The rejection of several women from events held at the Cannes Film Festival has, it seems, by clumsy coincidence, turned into a moment of visibility for disability rights.
Several women have been refused entry into screenings at the event for wearing flat shoes instead of the obligatory high heels. Indeed such is the strength of dress code tradition at Cannes that even (male) photographers are required to wear full evening apparel as they scrum down for pictures of the stars on the fabled red carpet.
At the start of the week, this started out as a mild story about sexism and whether telling a woman how to dress was appropriate, not least at an industry event attended by highly creative and somewhat exotic people. Turning away Ms Richter, who has a partially amputated foot and cannot physically walk in high heels has turned it into something more significant with organisations such as the British Polio Fellowship accusing the organisers of discrimination.
Life is lived in small moments. Certainly, for disabled people, small victories mean a lot and are noted when we achieve something important to us that nobody else would especially care about: tying a shoelace or being able to open a jar unaided – similarly, the darker side of what we’ll call ‘experience’, is often also made up of ‘small’ disappointments. Perhaps, sometimes, we need to take the ‘Kipling view’ and “treat those two impostors just the same”.
I often think that our time on the Earth revolves around chance, coincidence and luck. I’m not a fatalist and so I don’t believe that we are here specifically to experience a set schedule of situations or meet certain people along the way but it does seem sometimes that those small moments have a definite impact on our future. What if the last ‘yes’ you heard had been a ‘no’? How would that have changed your day, week, year, life? It’s impossible to know.
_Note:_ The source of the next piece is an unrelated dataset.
Simulation summary

At the PBE+D3(BJ) level, Pt5S2Se8 (C2/m, No. 12) shows a cell length a of 20.34 Å, a cell length b of 3.729 Å, a lattice constant c of 8.069 Å, a mass per unit volume of 9.553 g cm⁻³, an average nearest-neighbour interatomic distance of 2.481 Å and a lattice parameter β (conventional cell) of 108.3 degrees.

Did Ms Richter realise when she put on her ‘flatties’ that she’d be helping to push polio and disability rights up the agenda at no lesser place than the Cannes Film Festival? I doubt it.
Similarly, did the doorman, who, sticking to the rules he’d been asked to rigidly police, realise that his actions wouldn’t be helping Cannes retain its chic reputation but instead be damaging it’s international credibility as a place where free, creative people meet to celebrate. Cannes, after all, is in France, a country defiantly proud of its right to free speech and the like.
One of the things that this small moment highlights is that, although such a case would be unlikely to occur in the UK, ignorance about disability remains, even in other developed countries, such as France. It isn’t though, quite fair to say that France or indeed, the Cannes Film Festival, is discriminatory against disabled people because of the actions of one poorly briefed doorman.
As in many small moments, it depends on ‘who you get on the day’. Another doorman might have acted differently and allowed Ms Richter in – and what a shame that would have been. We would then not have had the fuss surrounding her rejection and a moment of visibility and awareness about disability issues on a large stage would have been lost.